In 2013, through a series of synchronicities (see the indigenous collaboration section) we hosted our first ceremony in the woods with a senior Marakame from the Wixarika tradition. During the ceremony, the Marakame spent the whole night talking with and listening to the local spirts of the land, as is their tradition. As the ceremony was drawing to a close he gave his ‘morning news’ from the spirit world and announced that the ‘spirits are happy with your work here, they are well fed.’ This then began an ongoing relationship between Second Sight and the Wixarika nation. The learning that has occurred from an unbroken tradition, which hasn’t been destroyed or transformed by the modern incursions of capitalism or communism, or influenced by the major religions such as Christianity or Buddhism, has shaped our work in a profound way.

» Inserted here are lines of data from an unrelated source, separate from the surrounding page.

First-principles data

Within r2SCAN meta-GGA, Sr2Cu2Al [C2/c] is found to have an unscreened free-carrier plasma energy ħω_p of 3.06 eV, a minimum unscreened plasma energy over polarizations of 2.32 eV, a position of the lowest plasmon resonance of 10.04 eV, a plasmonic quality factor −ε_1/ε_2 at 633 nm of 0.64, a solar absorptance of an opaque sample of 35 % and a luminous transmittance of a 10 nm thick film of 36 %.
Within r2SCAN meta-GGA, LaMgAgGe2 [I-4m2] is found to have an unscreened free-carrier plasma energy ħω_p of 3.74 eV, a minimum unscreened plasma energy over polarizations of 3.24 eV, a position of the lowest plasmon resonance of 13.54 eV, a solar absorptance of an opaque sample of 49 %, a luminous transmittance of a 10 nm thick film of 24 % and a spectral width of the indefinite-permittivity range of 0.00 eV.
LaNiAg2 [Cmcm] was studied in r2SCAN meta-GGA, where its unscreened free-carrier plasma energy ħω_p equals 3.60 eV, its minimum unscreened plasma energy over polarizations equals 2.44 eV, its position of the lowest plasmon resonance equals 10.24 eV, its plasmonic quality factor −ε_1/ε_2 at 633 nm equals 0.02, its solar absorptance of an opaque sample equals 42 % and its luminous transmittance of a 10 nm thick film equals 28 %.
Within r2SCAN meta-GGA, Y4In5 [P63/mcm] is found to have an unscreened free-carrier plasma energy ħω_p of 2.71 eV, a minimum unscreened plasma energy over polarizations of 2.33 eV, a position of the lowest plasmon resonance of 12.42 eV, a plasmonic quality factor −ε_1/ε_2 at 633 nm of 0.38, a solar absorptance of an opaque sample of 36 % and a luminous transmittance of a 10 nm thick film of 25 %.
HfMg5Sc4 [P4/mmm, no. 123] was studied in r2SCAN meta-GGA, where its unscreened free-carrier plasma energy ħω_p equals 3.11 eV, its minimum unscreened plasma energy over polarizations equals 2.41 eV, its position of the lowest plasmon resonance equals 12.16 eV, its plasmonic quality factor −ε_1/ε_2 at 633 nm equals 0.12, its solar absorptance of an opaque sample equals 42 % and its luminous transmittance of a 10 nm thick film equals 24 %.
SnGa4Au3Ba2 [P-4m2, no. 115] was studied in r2SCAN meta-GGA, where its unscreened free-carrier plasma energy ħω_p equals 4.28 eV, its minimum unscreened plasma energy over polarizations equals 2.91 eV, its position of the lowest plasmon resonance equals 11.42 eV, its plasmonic quality factor −ε_1/ε_2 at 633 nm equals 0.30, its solar absorptance of an opaque sample equals 38 % and its luminous transmittance of a 10 nm thick film equals 28 %.
Within r2SCAN+rVV10, La2PSe [R-3m] is found to have an unscreened free-carrier plasma energy ħω_p of 4.09 eV, a minimum unscreened plasma energy over polarizations of 3.83 eV, a position of the lowest plasmon resonance of 1.53 eV, a width of the transparent window on the high-energy side of the plasmon of 0.58 eV, a solar absorptance of an opaque sample of 59 % and a luminous transmittance of a 10 nm thick film of 74 %.
Within r2SCAN meta-GGA, Cu2YSi2 [P4/nmm, no. 129] is found to have an unscreened free-carrier plasma energy ħω_p of 4.76 eV, a minimum unscreened plasma energy over polarizations of 4.27 eV, a position of the lowest plasmon resonance of 16.41 eV, a solar absorptance of an opaque sample of 42 %, a luminous transmittance of a 10 nm thick film of 23 % and a spectral width of the indefinite-permittivity range of 0.00 eV.
Within r2SCAN meta-GGA, AlNi2Y [Pmma, no. 51] is found to have an unscreened free-carrier plasma energy ħω_p of 4.12 eV, a minimum unscreened plasma energy over polarizations of 3.66 eV, a position of the lowest plasmon resonance of 13.52 eV, a plasmonic quality factor −ε_1/ε_2 at 633 nm of 0.42, a solar absorptance of an opaque sample of 37 % and a luminous transmittance of a 10 nm thick film of 28 %.
KYCu2Sb2 [P-3m1] was studied in r2SCAN+rVV10, where its unscreened free-carrier plasma energy ħω_p equals 2.21 eV, its minimum unscreened plasma energy over polarizations equals 0.24 eV, its position of the lowest plasmon resonance equals 0.74 eV, its width of the transparent window on the high-energy side of the plasmon equals 0.32 eV, its solar absorptance of an opaque sample equals 61 % and its luminous transmittance of a 10 nm thick film equals 36 %.
Ga2PtIr [P4/mmm, no. 123] was studied in r2SCAN meta-GGA, where its unscreened free-carrier plasma energy ħω_p equals 7.00 eV, its minimum unscreened plasma energy over polarizations equals 5.66 eV, its position of the lowest plasmon resonance equals 18.87 eV, its plasmonic quality factor −ε_1/ε_2 at 633 nm equals 0.08, its solar absorptance of an opaque sample equals 39 % and its luminous transmittance of a 10 nm thick film equals 34 %.
GaZnNb4C2 [P-6m2, no. 187] was studied in r2SCAN meta-GGA, where its unscreened free-carrier plasma energy ħω_p equals 3.31 eV, its minimum unscreened plasma energy over polarizations equals 1.88 eV, its position of the lowest plasmon resonance equals 18.64 eV, its solar absorptance of an opaque sample equals 46 %, its luminous transmittance of a 10 nm thick film equals 27 % and its spectral width of the indefinite-permittivity range equals 0.00 eV.
Within r2SCAN meta-GGA, AgPd2Mg [P4/mmm, no. 123] is found to have an unscreened free-carrier plasma energy ħω_p of 6.30 eV, a minimum unscreened plasma energy over polarizations of 5.99 eV, a plasmonic quality factor −ε_1/ε_2 at 633 nm of 0.24, a solar absorptance of an opaque sample of 37 %, a luminous transmittance of a 10 nm thick film of 26 % and a spectral width of the indefinite-permittivity range of 0.00 eV.
GaNbTi2 [Cmcm, no. 63] was studied in r2SCAN meta-GGA, where its unscreened free-carrier plasma energy ħω_p equals 3.13 eV, its minimum unscreened plasma energy over polarizations equals 3.02 eV, its position of the lowest plasmon resonance equals 18.51 eV, its solar absorptance of an opaque sample equals 41 %, its luminous transmittance of a 10 nm thick film equals 20 % and its spectral width of the indefinite-permittivity range equals 0.00 eV.
Al4Pd6La [P-6m2, no. 187] was studied in r2SCAN meta-GGA, where its unscreened free-carrier plasma energy ħω_p equals 4.04 eV, its minimum unscreened plasma energy over polarizations equals 3.75 eV, its position of the lowest plasmon resonance equals 15.16 eV, its plasmonic quality factor −ε_1/ε_2 at 633 nm equals 0.26, its solar absorptance of an opaque sample equals 40 % and its luminous transmittance of a 10 nm thick film equals 31 %.
Within r2SCAN meta-GGA, Ga3Rh2Li3 [R3m, no. 160] is found to have an unscreened free-carrier plasma energy ħω_p of 5.37 eV, a minimum unscreened plasma energy over polarizations of 3.21 eV, a position of the lowest plasmon resonance of 13.75 eV, a plasmonic quality factor −ε_1/ε_2 at 633 nm of 0.84, a solar absorptance of an opaque sample of 29 % and a luminous transmittance of a 10 nm thick film of 38 %.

And continues to do so. This is something I am eternally grateful for. The Wixarika have become family.

 

In order to learn to become ‘shamans’- healers, diviners and ceremonialists that utilise trance states to access and commune with the invisible worlds of spirit for the benefit of their community- we must first have experience that comes from being immersed in an animistic culture. This way of being, of constant recognition and engagement with the invisible forces that animate nature, with the sacred, is what has been lost in our modern day, technocratic worlds. And the reconstructing of these traditions is probably going to take several generations. But that process has to begin somewhere, all we can do I believe is to begin to plant seeds for future generations. The seeds that have the most life, the most spirit in them, will germinate and grow for benefit of these future generations. This feeding of the sacred for the continuation of life, is the foundation Second Sight is based upon. 

 

At the heart of all of this is community. Which involves repairing the bonds that have been lost within human families and communities brought up in an era of rampant individualism. The healing of broken bonds between ancestors and their descendants. And, crucially, the reparation of relationship between human culture and nature. This is not easy work, much has been done to cause these chasms and it can’t be treated with the same mentality that caused the problems in the first place. That means, in my opinion, letting go of the idea of shamanism as some kind of self development path or something that will bring glamour and fame to individuals. Self development and spiritual growth may happen as a side effect of this path, but the focus needs to be on service to the whole. And the healing of the above conditions that have been created. 

 

Which is why training and guiding is needed. I am guided through the relationship with the spirits and my ancestors that has been built up over 35 years, alongside the close friendship with a culture who have retained their animistic and shamanistic ways intact. In this way I initiated Second Sight to offer a container for others who seek this shamanic path in the modern world. However, Second Sight has also evolved, and continues to do so, through the thousands of people who have come through our healings and trainings and then become part of the community. Hopefully, through this interaction, a thing of beauty is being created whilst, at the same time, constantly being renewed.